The International Association of Machinists, which represents about 12,000 workers, voted separately on the concessions.
Fleet workers, who load luggage and freight, approved the concessions by a 62 percent margin; mechanics and related workers rejected the proposal by a 57 percent margin.
The union represents 6,800 mechanical workers and 5,400 fleet workers.
They voted over the past several days.
The vote was intended to allow US Airways to gain access to $175 million in financing that is part of a larger $500 million package, according to court records.
The fleet service employees agreed to accept 8 percent wage cuts now, with increases of 2 or 3 percent between 2005 and 2008. They also lose 10 sick days, vacation days and holidays.
The mechanics and related employees rejected wage reductions of 7 percent now, followed by annual increases of 2 percent in 2004-07 and a 5 percent increase in 2008. They also would have lost nine sick days, vacation days and holidays.
Any employee who makes less than $30,000 will be exempt from the wage concessions.
“The changes approved by the fleet service membership will be made to their agreement,” said IAM General Vice President Robert Roach Jr. “Our attorneys are prepared to defend our mechanical and related members and their contract in bankruptcy court.”
US Airways is negotiating with one other union, the Communications Workers of America, on a wage and benefit concession package.
The CWA’s 6,700 passenger service employees are being asked to accept $70 million in annual wage cuts. CWA spokeswoman Candice Johnson said Wednesday that negotiations are ongoing.
The airline has asked a bankruptcy judge to invalidate its contract with the CWA if an agreement can’t be reached. A hearing on that issue is scheduled for Sept. 10.
US Airways, which has had the industry’s highest labor costs, is seeking about $840 million in annual labor cost cuts as part of its plan to restore profitability.
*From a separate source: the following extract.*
Simulation summary

* K2SO3 (P-3m1): r2SCAN+SOC spin-splitting energy ΔE (VB) 0.00 meV, coefficient α of the SOC-induced valence-band spin splitting 0.00 eV Å, conduction-band spin splitting 0.00 meV, spin-splitting parameter α of the conduction band 0.00 eV Å
* Sr4Bi3F17 (P1): r2SCAN+SOC spin-splitting energy ΔE (VB) 0.00 meV, conduction-band spin splitting 29 meV, spin-splitting parameter α of the conduction band 0.13 eV Å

orthorhombic InCa2Si2 in No. 65 by r²SCAN -> minimum Si–Si interatomic distance 2.36 Å, minimum indium–silicon bond distance d_min 2.92 Å, minimum calcium–silicon bond distance d_min 3.06 Å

The airline lost $2.1 billion in 2001 on revenue of $8.3 billion.
The pilots’ union, flight attendants and Transport Workers Union had already agreed to a combined $552 million in cuts.
Arlington, Va.-based US Airways is the first major airline to file for bankruptcy following the Sept. 11 attacks. It is the nation’s seventh largest carrier.
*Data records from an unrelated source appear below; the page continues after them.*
WC gives the (110) surface of La₃NPBi (#11) (film thickness 7.7 Å) an E_vac − E_VBM of 3.15 eV.
PBEsol+D3 gives the (100) surface of Al₅P₂AsSb₂ (#44) (film thickness 8.2 Å) an E_vac − E_VBM of 5.15 eV.
DFT (LDA) predicts that the (110) surface of Cd₂OTe (#122) (film thickness 8.2 Å) has an E_vac − E_VBM of 5.44 eV.
MS2 gives the (100) surface of K2PtH4 (P42/mnm) (8.3 Å film) an E_vac − E_VBM of 4.65 eV.
r²SCAN+rVV10 predicts that the (11-20) surface of CaZrNi2Sb2 (R3m) (8.7 Å film) has an E_vac − E_VBM of 3.85 eV.
SCAN+rVV10 gives the (110) surface of TiRhAs (F-43m) (4.1 Å film) an E_vac − E_VBM of 4.28 eV.
DFT (PBEsol) gives the (010) surface of Mg₂ZnTe₃ (#9) (film thickness 13.4 Å) an E_vac − E_VBM of 5.68 eV.
MVS predicts that the (001) surface of Ca₂SiO₄ (#15) (film thickness 11.9 Å) has an E_vac − E_VBM of 6.87 eV.
DFT (r2SCAN) predicts that the (111) surface of C (Fd-3m) (4.1 Å film, hydrogen-capped) has an E_vac − E_VBM of 4.14 eV.
hybrid DFT (HSE06) gives the (010) surface of In₃Al₂As₄Sb (#44) (film thickness 8.5 Å) an E_vac − E_VBM of 5.09 eV.
PBEsol+SOC predicts that the (10-10) surface of Cs₂LiCrBr₆ (#164) (film thickness 6.4 Å) has an E_vac − E_VBM of 5.10 eV.
DFT (PBEsol) predicts that the (11-20) surface of Pb₂CdSeTe₂ (#156) (film thickness 4.4 Å) has an E_vac − E_VBM of 4.93 eV.
r²SCAN-L gives the (010) surface of RbGeF₂Cl (#11) (film thickness 9.0 Å) an E_vac − E_VBM of 5.96 eV.
r²SCAN+D3(BJ)-ATM predicts that Sb(Sn) (6-fold site) in a sheet of Sn₂O₃ (site fraction 1/12) (remark: doubtful) has an E_vac − E_VBM of 4.35 eV.
AM05 predicts that the (010) surface of Ga₄P₃Sb (#8) (film thickness 4.0 Å) has an E_vac − E_VBM of 5.19 eV.
HSE03 predicts that a freestanding sheet of RhPCl₂ (remark: doubtful) has an E_vac − E_VBM of 7.66 eV.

It cut capacity 23 percent last year after Sept. 11. Earlier this month, it reduced its flight schedule an additional 13 percent, from 1,550 daily departures to 1,350.
Earlier this week, the airline sought to reduce costs by imposing stricter rules on nonrefundable tickets. Such tickets will now lose their value completely if a passenger misses his flight. Previously, a traveler would be given credit for the value of his ticket, minus a $100 fee.